Sunset on the Salar de Uyuni

The first night was spent in a hostel literally made of salt on the edge of the salar. The walls, tables, chairs and even beds were all made from breeze block sized slabs of salt. As impressive as the salt flats were it was the rest of the trip that really took our breath away. We had naively just expected more of the same, but every 30minutes it seemed like we had arrived on a different planet as we drove along. There was sandy desert, green plains with llamas on, rocky scrub land, huge volcanoes, mountains, lots of flamingoes on a series of huge lagoons and finally fumaroles and boiling mud. The photos here give you a taste, but they can't really do justice to the incredible scenery we saw.

One of the many lagoons in the Siloli desert

Sunny but very cold

Flamingoes on Laguna Rojo

Fumaroles and boiling mud pots

We spent the second night of the tour, and the final one as group of 5, in a basic lodge near the Chilean border. We would say goodbye the following morning as we (Fiona and Ben) were dropped at the border post whilst the others returned to Uyuni then La Paz to fly home. After dinner that night we sat in the dark in natural hot springs enjoying the night sky. Without any light pollution and being at over 4000m there were so many stars to see. It was a memorable way to end our 3 week adventure with Hannah, Gawaine and Rachel, and our time in Bolivia.




Monday 7 November 2016

Peru Part II - Cusco & The Inca Trail

The bus journey through the Andes to Cusco was spectacular, driving over mountain passes and past lakes, flamingoes and herds of alpacas. We spent a couple of lazy days exploring the old city, the artisans markets (we both bought alpaca wool hats) and the Inca Museum. Cusco is situated at 3600m above sea level so provides a good place to acclimatise for trekking in the Andes, but it does mean you have to take it easy for the first few days as a brisk walk can easily get you out of breath.
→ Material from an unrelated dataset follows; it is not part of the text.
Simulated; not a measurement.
{"formula": "NiMn5S8", "space_group": "F-43m", "property": "orbital make-up of the electronic states", "method": {"name": "r²SCAN, with Löwdin's projections of the states", "program": "our DFT code", "known_error": "In our tests on 61 crystals, our DFT code and VASP agreed within 0.05 eV on a centre and 1 point on a share nine times in ten, but another choice of orbitals often changes a share by 10 to 60% of itself, and typically moves a centre by 0.1 eV, or by 0.3 for an early metal's d and 0.7 for a metal's p."}, "notes": ["Our DFT code projects the states on free atoms' orbitals, made orthogonal by Löwdin's method, and our own script averages over energy, so counts and shares are approximate.", "A shell's centre is the mean energy of the middle 80% of its filled states, over all its element's atoms, and its marks are the means around their 10% and 90% points. Its count includes its share of the bonds, so a formally empty shell has one too.", "Energies are from the Fermi level, and states are counted down to −12 eV, or −17 for S 3p. A shell may have gaps between its marks, so its centre is a mean and needn't be a level. Weight in a distant band can pull a mark far out, and the centre too.", "Densities of states are of both spins, and are converged to about 5%, except beside narrow peaks and in dips. Those at the Fermi level are averaged over about 0.1 eV, so beside a steep edge they take in its tail.", "The rest of the states lies in shells that aren't named, such as most elements' outer s, or in no orbital, as between the atoms. Most metals' empty p shells aren't projected on, so their neighbours' counts and shares take in part of that weight.", "The remaining notes are on the crystal's structure and ground state.", "Without a U, r²SCAN can turn an insulating sulfide or selenide with moments into a metal, as r²SCAN did GaV₄S₈ in our tests, though most such metals had no gap in HSE06 either.", "r²SCAN can give a metal moments that are too large, or that the real one lacks, and can choose the wrong order.", "r²SCAN's large moments on Mn made several metals' volumes over 5% too large in our tests."], "caution": "The crystal's structure or ground state is in some doubt; see the notes after the results.", "values": {"filled_shells": {"Ni 3d": {"electrons_per_atom": 8.6, "centre_eV": -2.24, "lower_mark_eV": -4.5, "upper_mark_eV": -0.8}, "Mn 3d": {"electrons_per_atom": 5.3, "centre_eV": -3.37, "lower_mark_eV": -5.1, "upper_mark_eV": -1.2}, "S 3p": {"electrons_per_atom": 4.8, "centre_eV": -3.77, "lower_mark_eV": -5.8, "upper_mark_eV": -1.3}}, "states_at_the_fermi_level_per_eV_per_atom": 0.3, "mean_states_per_eV_per_atom_in_ranges_from_the_fermi_level": {"−1.5 to 0 eV": 0.53, "−0.3 to 0 eV": 0.39, "0 to 0.3 eV": 0.44, "0 to 1.5 eV": 0.43}, "shares_at_the_fermi_level_percent": {"S 3p": 48, "Mn 3d": 34, "Ni 3d": 12, "the rest": 6}, "states_at_the_fermi_level_per_eV_per_atom_of_its_element": {"Ni 3d": 0.52, "Mn 3d": 0.29, "S 3p": 0.25}}, "structure": {"cell": {"a": 9.985}, "sites": [["Ni", "4a", 0, 0, 0], ["Mn", "4c", 0.25, 0.25, 0.25], ["Mn", "16e", 0.6253, 0.6253, 0.6253], ["S", "16e", 0.3841, 0.3841, 0.3841], ["S", "16e", 0.8702, 0.8702, 0.8702]], "relaxed_in": "r²SCAN", "starting_structure": "a calculated one from the Alexandria database"}, "ground_state": {"method": "r²SCAN", "program": "our DFT code", "energy_above_hull_meV_per_atom": 22, "magnetic_order": "ferrimagnetic"}, "notes_on_the_results": {"notes": ["Within 1.5 eV of the Fermi level the density of states, per eV and atom and averaged over about 0.1 eV, is highest (0.85) at −1.30 eV. Within 1.5 eV of the Fermi level it is lowest (0.24) at −0.40 eV.", "The remaining notes are on the crystal's structure and ground state.", "The Mn ions lie on a symmetry axis and, by a rough count from the net moment, may have their d level partly filled, and no run started from a Jahn–Teller distortion that alternates from ion to ion. So r²SCAN could have missed a gap that needs such a distortion, or an order of the orbitals or charges."]}, "run_times": {"this_property": ["Our DFT code, r²SCAN single point with density of states (14 atoms, 6×6×6 k-mesh, 12×12×12 k-mesh for the density of states, spin-polarised): 47 s on 16 vCPUs (AMD EPYC)."]}}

After a 7hr wait in Lima airport due to a missed connection Fiona's sisters Hannah and Rachel, and Hannah's university friend Gawaine arrived in Cusco on 3rd October. They were joining us for 3 weeks to trek the Inca Trail, which we had booked back in January and then to travel on to Bolivia. It was great to see some familiar faces again. The first order of business was to 'check-in' for the trek; paying the balance and receiving a briefing on what to pack and what to expect. After this we spent more time exploring the city together and visited the Saqsayhuaman Incan ruins (known as Sexy Woman by us gringos). The Incan city of Cusco is supposedly laid out to represent a Puma and the temple at Saqsayhuaman is the head. The temple consists of a huge open field for celebrations and ceremonies and a 3 tiered hill with a tower on top. The most impressive feature is the huge zig-zag wall made of giant stone blocks. Some of these weigh up to 130 tonnes and all fit together perfectly without any kind of mortar. At the temple we also found a natural rock slide and crawled through a tunnel in the rocks.
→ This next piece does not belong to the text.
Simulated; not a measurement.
{"formula": "NiRhCu2", "space_group": "C2/m", "property": "optical response and colour of a metal", "method": {"name": "r²SCAN", "program": "dft", "known_error": "In our tests on 21 metals, its reflectance near 633 nm missed the measured one by 4 percentage points in the median, but by 19 to 28 in copper, TiN and AuAl₂, and in an earlier test by 38 in VN."}, "notes": ["The spectrum is that of independent particles, without local fields or spin–orbit coupling. The free electrons' damping isn't calculated, but taken as 0.1 eV. The transitions between bands are smeared by 0.1 eV, and their lifetimes, which would smooth peaks and dips, are left out.", "A reflectance is a flat surface's at normal incidence, and the colour is that of its mirror reflection in daylight. They and ε are means over polarisations. The film is free-standing and has that mean ε, and the sunlight is AM1.5G. The sphere is far smaller than the wavelength, and a value for a range is a mean over photon energy.", "r²SCAN puts the filled d bands of Cu too high, so any transitions from them begin too low, in a true metal by some tenths of an eV. These are the figures of the magnetic order that is given, and can change much with that order. The plasma energy and colour can be far off if the moments are false.", "The lowest plasmon is taken as the first energy at which ε₁ rises through zero with an ε₂ under 2, or under 5 if that zero is sharp."], "caution": "The crystal's structure or ground state is in some doubt; see the notes after the results.", "values": {"unscreened_plasma_energy_of_free_electrons_eV": 5.87, "least_unscreened_plasma_energy_over_polarisations_eV": 4.9, "polarisation_of_plasmon_and_onset": "in the direction in which the crystal conducts best", "lowest_plasmon_eV": null, "interband_onset_eV": null, "reflectance_percent": {"450 nm": 61, "550 nm": 65, "633 nm": 67, "650 nm": 68}, "permittivity_at_633_nm": {"ε1": -12, "ε2": 20}, "interband_ε2": {"0.5 eV": 95, "0.75 eV": 67, "1 eV": 45, "1.25 eV": 35, "1.5 eV": 26, "2 eV": 19, "3 eV": 12, "5 eV": 5.1}, "plasmonic_quality_−ε1/ε2_at_633_nm": 0.59, "colour_CIELAB": {"L*": 84, "a*": 0, "b*": 3, "C*": 3}, "sunlight_absorbed_by_an_opaque_piece_percent": 29, "daylight_through_a_10_nm_film_percent": 22, "width_of_hyperbolic_range_eV": 0.0, "absorption_of_a_small_sphere_in_water_um2_per_um3": {"400 to 700 nm": 16, "700 to 1350 nm": 3.5}, "mean_interband_ε2_from_800_to_2500_nm": 50}, "structure": {"cell": {"a": 8.53, "b": 2.57, "c": 4.415, "beta": 100.8}, "sites": [["Ni", "2a", 0, 0, 0], ["Rh", "2d", 0, 0.5, 0.5], ["Cu", "4i", 0.253, 0, 0.7577]], "relaxed_in": "r²SCAN", "starting_structure": "a calculated one from the Alexandria database"}, "ground_state": {"method": "r²SCAN", "program": "dft", "energy_above_hull_meV_per_atom": 52, "magnetic_order": "ferromagnetic", "kind_of_order_is_decided_in_this_method": false}, "notes_on_the_results": {"notes": ["The free electrons' plasma energy is 5.87 eV (6.6 along b, 6.0 at 3° from c and 4.9 nearly perpendicular to the bc plane). The plasmon is given for light polarised in the direction in which the crystal conducts best. That polarisation's ε₁ first rises through zero at 10.09 eV, but with an ε₂ of 2.1 that is too damped to count as a plasmon. With such a loss a zero counts only if its width is under a fifth of its energy, and this one's width is 5.59 eV. That polarisation has no plasmon up to 24 eV.", "For light polarised in the direction in which the crystal conducts best, the ε₂ of the transitions between bands is already over 1 at 0.3 eV, the lowest energy that is looked at, so no onset is given.", "At 633 nm, depending on the polarisation, the reflectance runs from 65 to 69%, a contrast of 4 points.", "The absorption of a small sphere of it in water has no strong, clear peak between 0.5 and 5 eV, but rises to 91 μm² per μm³ by 5 eV. The sphere's plasmon needs ε₁ near −3.5 and a small ε₂.", "The remaining notes are on the crystal's structure and ground state.", "The magnetic order is undecided, since the lowest states are too close to rank with confidence. DFT often gives a metal weak moments that the real one lacks, so this one's may not be real.", "The ground state leaves out spin–orbit coupling, which is strong on Rh, and can change or remove the moments, and with them the order and any gap."]}, "run_times": {"this_property": ["r²SCAN single point with independent-particle optics (4 atoms, 5,120 k-points, 66 bands, k·p interpolation between the k-points, spin-polarised): 88 s on 16 vCPUs (AMD EPYC)."]}}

The huge walls at Saqsayhuaman

The five of us overlooking Cusco

The first day of our trek along the Inca Trail began before 5am (we were used to early starts by this point) for the 2hr drive to the town of Ollantaytambo for breakfast. After filling up on pancakes and omelettes we drove to the end of the road at Km82 where the trail begins. We packed our sleeping bags and mats and any spare clothes we didn't need during the day into a duffel bag to be carried by the porters, took the obligatory photos by the Km82 signpost, showed our passports at the control gate and we were off.

At the start of the Inca Trail

Most of the first day was fairly flat and our guide stopped regularly to explain things to us. After the one tough uphill section of the  day we were rewarded by fantastic views down onto an Incan temple below. By the time we reached the lunch stop the porters, carrying much more than we were, had raced ahead and put up a dining tent, laid the table for us and prepared a 3 course lunch. We were expecting sandwiches for lunch so this was a great surprise and the food was really tasty. Then as we finished lunch, they took down the tent packed up and rushed off before we were ready to leave. Arriving at the campsite for the day they had once again put up the dining tent and each of our 2 man dome tents. They worked so hard.

Hannah, Rachel & Fiona together again!

Looking down on Inca terraces

Day 2 was the hardest and consisted of an uphill climb from the start until we reached the top of the ominously named Dead Woman's Pass mid afternoon. This involved gaining over 1000m in altitude to reach the highest point of the whole trek at 4200m above sea level. Having been at altitude for about ten days before the trek we (Ben & Fiona) didn't suffer from any altitude sickness and just got out of breath easily due to the lack of oxygen so we took it slow and steady. Unfortunately Rachel, Hannah and Gawaine had less than 48hrs to acclimatise to the altitude before beginning the hike. This didn't seem to bother Gawaine who raced up the mountain. Rachel in particular suffered from the effects of altitude sickness but was not going to be beaten and we all made it to the top. After a short stop to take victory photos and admire the stunning view, we headed down the other side before we started to get cold. At this point we were all thankful we had decided to hire trekking poles as they definitely made it easier.

Rowe sisters in action!


The view from Dead Woman's Pass

Celebratory photo from the top


We spent the morning of the third day hiking over two more passes, but they were much easier than the one the day before. We had history lessons at more Incan ruins and continued to be amazed by the scenery every step of the way.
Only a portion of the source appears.